Hey, nobody got seriously hurt, right? It’s the kind of Neanderthal thinking that drives me crazy about the NHL. If Panarin had landed on his head instead of his shoulder, he could have fractured his skull, or worse. Then, Wilson would be facing a lengthy suspension. 

But the moment Panarin got up and skated to the penalty box, I knew the Capitals’ winger wouldn’t miss a game for his thuggishness. That’s how the league operates. That’s how the league always has operated. The NHL worries less about the act and more about the outcome.

Panarin did leave the game with a lower-body injury, but the Rangers announced he would be “OK” and that there was no serious damage done. That’s all Parros needed to hear. In fact, Wilson’s $5,000 fine was levied because of his treatment of Buchnevich. It had nothing to do with nearly maiming one of last season’s Hart Trophy finalists. 

The outrage was loud and predictable the moment Parros rendered his verdict. It then fell on the Rangers to seek their own frontier justice two nights later in a fight-filled rematch. 

It’s long past time for the NHL to start applying common sense to rulings on supplemental discipline. Injury or lack of it should not guide the decision-making process when judging violent conduct. And this doesn’t just go for Wilson and his long history of transgressions. 

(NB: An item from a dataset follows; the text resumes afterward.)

Neural-network predictions for real and hypothetical materials

* crystalline MoAlN2 on amorphous HfO2 with 2 O/nm² between them: ML-r2SCAN meta-GGA (remark: a learned potential made the glass; this method failed a lab check) effective work function 4.22 eV
* a-HfO₂ with a crystalline Ni₃W overlayer: ML-r2SCAN meta-GGA (remark: a learned potential made the glass; this method failed a lab check) effective work function 4.30 eV
* a-Al₂O₃ with an AuSc overlayer: ML-r2SCAN meta-GGA (remark: a learned potential made the glass; this method failed a lab check) effective work function 3.55 eV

The NFL has its own failings, but its czars of discipline saw Garrett’s moment of madness for what it was. They didn’t need to witness Rudolph bloodied, battered and unconscious to know the Browns’ edge rusher had committed a heinous act. Garrett was gone for the remainder of the 2019 season.  

The NHL saw what happened Monday night as a routine after-the-whistle scrum in which Panarin engaged Wilson as a means of coming to the aid of a teammate. That Panarin wasn’t concussed or stretchered off made it all seem like boys being boys. (And if Panarin hadn’t jumped into the pile, he would have been criticized for not standing up for one of his own.) 

I’d like to think the NHL reviews the handling of this incident and sets a new course for the future. Yeah, right. There’s a better chance of Wilson inheriting Parros’ job after he retires.